While Barnes is not an enthusiastic proponent of speed bumps, which she says would delay emergency responders, she feels something needs to be done about dangerously fast traffic in the Belle Air neighborhood, where she has lived for 16 years.
On Thursday evening, approximately 40 residents of San Bruno gathered at Belle Air Elementary School to protest the number of accidents generated by unsafe traffic conditions in the area. Organized by the San Bruno chapter of the Association of Community Organizations for Reform Now, the group hopes to persuade city officials to install speed bumps along Third Avenue and a stop light where Sixth Avenue meets San Bruno Avenue.

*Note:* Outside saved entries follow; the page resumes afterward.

Machine-learning estimates for materials that may not exist (not first-principles results).

SrMg2PtGa (I4mm), neutral Mg vacancy, Mg-rich | ML-r²SCAN | defect formation enthalpy ΔHf 1.4 eV
rhombohedral BaGe₂O₃ (R32), neutral V_Ba center, in the barium-rich limit | ML-r²SCAN | defect formation enthalpy ΔHf 6.1 eV
orthorhombic ZrK₂Se₂S (Immm), neutral V_Se center, in the selenium-rich limit | ML-r²SCAN+rVV10 | defect formation enthalpy ΔHf 3.7 eV
tetragonal GaMg₂AgTe₄ (I4̄), neutral V_Mg center, in the magnesium-rich limit | ML-r²SCAN | defect formation enthalpy ΔHf 3.5 eV
tetragonal Ti₃CuN₄ (P4/mmm), neutral V_N center, in the nitrogen-rich limit | ML-r²SCAN | defect formation enthalpy ΔHf 0.9 eV
monoclinic Cr₅Ba₅O₁₄ (C2/m), neutral V_O center, in the oxygen-rich limit | ML-r²SCAN+U | defect formation enthalpy ΔHf 3.3 eV
cubic ScIn₃O₆ (Ia3̄), neutral V_Sc center, in the scandium-rich limit | ML-r²SCAN | defect formation enthalpy ΔHf 14.3 eV
Tl3GaP4 (P-43m), neutral P vacancy, P-rich | ML-r²SCAN | defect formation enthalpy ΔHf 1.3 eV
InSiTe3 (P-31m), neutral Te vacancy, Te-rich | ML-r²SCAN | defect formation enthalpy ΔHf 1.7 eV
rhombohedral TiCr₃Na₃O₈ (R3̄m), neutral V_O center, in the oxygen-rich limit | ML-r²SCAN | defect formation enthalpy ΔHf 5.6 eV
TiRu2Be (Fm-3m), neutral Be vacancy, Be-rich | ML-r²SCAN | defect formation enthalpy ΔHf 2.6 eV
Au2HfZn (Fm-3m), neutral Zn vacancy, Zn-rich | ML-r²SCAN | defect formation enthalpy ΔHf 1.0 eV
CoTaO4 (P2/c), neutral Ta vacancy, Ta-rich | ML-r²SCAN | defect formation enthalpy ΔHf 14.8 eV
tetragonal UK₂I₆ (P4₂/mnm), neutral V_K center, in the potassium-rich limit | ML-r²SCAN+rVV10 | defect formation enthalpy ΔHf 3.8 eV
ScIn3 (Pm-3m), neutral In vacancy, In-rich | ML-r²SCAN | defect formation enthalpy ΔHf 0.4 eV
Li2NdCuOSeS (P4/nmm), neutral Se vacancy, Se-rich | ML-r²SCAN | defect formation enthalpy ΔHf 3.5 eV
cubic ZnIrMnTa (F4̄3m), neutral V_Ir center, in the iridium-rich limit | ML-r²SCAN | defect formation enthalpy ΔHf 2.6 eV
tetragonal ZnSr₂Si₂OS₆ (P4̄2₁m), neutral V_Sr center, in the strontium-rich limit | ML-r²SCAN | defect formation enthalpy ΔHf 8.1 eV
hexagonal MnTiAs (P6̄2m), neutral V_As center, in the arsenic-rich limit | ML-r²SCAN | defect formation enthalpy ΔHf 3.1 eV
tetragonal BaGe₂P₂ (P4₂mc), neutral V_P center, in the phosphorus-rich limit | ML-r²SCAN | defect formation enthalpy ΔHf 1.8 eV
monoclinic CdPb₂S₃ (P2₁/m), neutral V_S center, in the sulfur-rich limit | ML-r²SCAN | defect formation enthalpy ΔHf 2.3 eV
orthorhombic BiNi₃ (Pmmn), neutral V_Ni center, in the nickel-rich limit | ML-r²SCAN | defect formation enthalpy ΔHf -0.2 eV
tetragonal FeLi₂GeSe₄ (I4̄2m), neutral V_Fe center, in the iron-rich limit | ML-r²SCAN | defect formation enthalpy ΔHf 1.7 eV
trigonal TiTa₈Sb₂Se (P3̄m1), neutral V_Ta center, in the tantalum-rich limit | ML-r²SCAN | defect formation enthalpy ΔHf 1.5 eV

San Mizirawi, owner of Aroma's Pizzeria at that intersection, said he sees frequent accidents at the corner.
"I've got big boulders in front of my place just in case somebody skids off." Mizirawi said. "An accident this Monday moved one of the rocks."
Mizirawi said he would like to see a traffic light go up at the corner of Sixth and San Bruno avenues.
"Everybody's driving 90 miles per hour out of there. Nobody looks. Nobody sees anything," he said.
Seventh Avenue Robert Riechel said he was not convinced he could prioritize one intersection above all others.
"I don't think that the Sixth and San Bruno intersection is any more dangerous than, say, Fifth or Fourth and San Bruno," Riechel said.
According to data gathered by the police department, there have been four collisions this year at Sixth Avenue. Collisions occurring between First and Seventh avenues make up 3.5 percent of total collisions in San Bruno, Capt Neil Telford said.
"It appears to be proportionate," Telford said. He also noted that when police used radar to track the number and speed of cars traveling on First through Sixth avenues they found that 85 percent of vehicles were going at or below the speed limit of 25 miles per hour.
The only street in the city with speed bumps is Cypress Avenue-they were installed in July. San Bruno City Manager Connie Jackson said the city is monitoring the street to evaluate the bumps' impact on traffic patterns.
"There is a review period of six months. A report will go back to the City Council in January," Jackson said. She noted that several neighborhoods have expressed in speed bumps.
From her house near where Fifth Avenue dead ends, Barnes said people are constantly "flipping back and forth."
"The people driving to Belle Air school speed down Fifth and Seventh avenues like a bat out of hell, I kid you not," she said.